Mode | Clock Frequency | Supply voltage | Typical current consumption | Maximum current consumption |
Active | 4MHz | 3V | 1.5 mA | 2.4 mA |
Active | 8MHz | 5V | 5.2 mA | 10 mA |
Active | 16MHz | 5V | 9.2 mA | 14 mA |
Idle | 4MHz | 3V | 0.25 mA | 0.6 mA |
Idle | 8MHz | 5V | 1 mA | 1.6 mA |
Idle | 16MHz | 5V | 1.9 mA | 2.8 mA |
The current consumption can be reduced, using the power-down mode. (WDT = Watchdog Timer)
Mode | WDT | Supply voltage | Maximum current consumption |
Power-down | enabled | 3V | 0.044 mA |
Power-down | enabled | 5V | 0.066 mA |
Power-down | disabled | 3V | 0.004 mA |
Power-down | disabled | 5V | 0.006 mA |
The activation of the power-down mode is easy if you use the Low-Power library from rocketscream. The following example scripts sets Arduino Mega in the deep-sleep mode for 8 seconds.
#include "LowPower.h"
void setup()
{
// No setup is required for this library
}
void loop()
{
// Enter power down state for 8 s with ADC and BOD module disabled
LowPower.powerDown(SLEEP_8S, ADC_OFF, BOD_OFF);
// Do something here
// Example: Read sensor, data logging, data transmission.
}
If we want to know the power consumption of the Arduino Uno we have to add the current consumption of all electric parts on the PCB. Because the voltage regulators, LEDs and other parts needs also current for their functionality, the average current consumption of the Arduino Uno is around 45 mA.
Arduino Uno Advantages and Disadvantages
Advantages
- The ability to use a Power Jack as a power supply
- 6 analog input pins are for the most projects more than enough. The 1 analog input from the EPS8266 are for some projects too few.
Disadvantages
- For the Uno R3 there is no build in WiFi. Because most of my projects are related to the IoT sector I use WiFi in almost all my projects.
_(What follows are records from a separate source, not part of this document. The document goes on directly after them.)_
Trigonal Ca3MnVO6 from first principles

The starting structure is that of Ca3CoRhO6 (R-3c), with Rh replaced by V, and Co replaced by Mn.

VASP relaxed the atoms and the lattice in PBE+U, with PBE PAW potentials (O, Ca_pv, V_pv, Mn_pv), a 520 eV cutoff, Gaussian smearing of 0.05 eV, U = 3.25 eV on V d, U = 3.9 eV on Mn d and 4×4×4 k-points along the computed cell's own vectors. r2SCAN was run once at that geometry, with no U, from the same starting spins. The spins are collinear and spin–orbit coupling is left out, so no moment has an orbital part. An atom's moment is the part within a sphere round it, so the atoms' moments needn't add up to the cell's. In a test, such moments on V to Ni lay typically 0.2 to 0.4 μB from measured ordered moments. In a test, a search of spin orders like the one below ended with antiparallel spins for three in four known antiferromagnets, and with parallel ones for seven in eight ferromagnets.

Computing times, on virtual CPUs of a shared Intel Xeon server
Method | k-points | Work | Runs | Total CPU time
PBE+U (VASP) | 4×4×4 | 1 cell of 22 atoms, relaxed | 7 | 95 min
r2SCAN (VASP) | 4×4×4 | 1 cell of 22 atoms, fixed geometry | 1 | 34 min
A total includes any relaxation, mostly from another method's geometry, and further runs for band edges, spin states, other properties or references, whose cells and meshes can differ.

The PBE+U formation energy is against the pure elements, each relaxed by the same method but with no U on V or Mn. It includes the fitted corrections of Wang et al. (2021) that the Materials Project uses: −0.687 eV for each O, −1.700 eV for each V and −1.668 eV for each Mn. In a test on known compounds, such values lay typically 0.05 eV per atom from measured enthalpies, and over 0.18 in one case of ten. It doesn't show whether the crystal is stable against other compounds.

The crystal is trigonal, R-3c (No. 167, hexagonal axes), with a = 9.348 Å, c = 10.803 Å. These and the sites are of the conventional cell, and the computed one has 22 atoms.

Element | Site | Position | Spin moment in PBE+U (μB) | Spin moment in r2SCAN (μB)
O | 36f | 0.1837, 0.1553, 0.1059 | 0.03 | 0.04
Ca | 18e | 0, 0.6434, 1/4 | 0.01 | 0.01
V | 6b | 0, 0, 0 | −0.92 | −0.83
Mn | 6a | 0, 0, 1/4 | 4.54 | 4.40

Property | Method and value
Net spin moment of the 22-atom cell | PBE+U gives 8.00 μB, r2SCAN gives 8.01 μB
Formation energy | PBE+U gives −2.897 eV/atom
Volume | PBE+U gives 12.39 Å³ per atom

In PBE+U the state given has antiparallel spins that don't cancel, and a gap at the computed k-points. Its spins started with sizes of 3 μB on V and 5 μB on Mn. The crystal was first relaxed from a start with parallel spins, and two other patterns of signs were then tried at that geometry. The lower lay 193 meV per atom of Mn or V below the first state, so it was relaxed in its turn and is the one given. The first had parallel spins, with a net moment of 12.00 μB for this cell. An order that wasn't tried may lie lower. The relaxation kept the symmetry of the atoms and their starting spins. Any distortions of under 0.02 Å were then averaged out.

- The Uno does not have a deep sleep mode in comparison to the ESP8266.
Conclusion
The Arduino Uno is the standard Arduino board which is a good board for starters. The only real drawback is the missing WiFi. So make sure if your project already uses a WiFi connection or you would like to have this feature to upgrade your project in the future that you buy the Uno version with WiFi included. What are your thoughts on the Uno? Do you use this board and what were the reasons why you bought it? Use the comment section below for your answers.
Pin count is low to my opinion. If you want to add multiple (digital) sensors and a TFT and some other connections, it seems low given the amount of pins larger displays demand.
Hi Arjan,
of course the number of digital pins are limited. But also you can save some pins if you connect the TFT display via I2C (2 pins) and use a shift register to increase the number of digital inputs or outputs: https://diyi0t.com/shift-register-tutorial-for-arduino-and-esp8266/
am I wrong or I2C pins are swapped in your image ?
Hi,
yes you are right, my mistake. I updated the picture of the pinout so that the I2C pins are correct.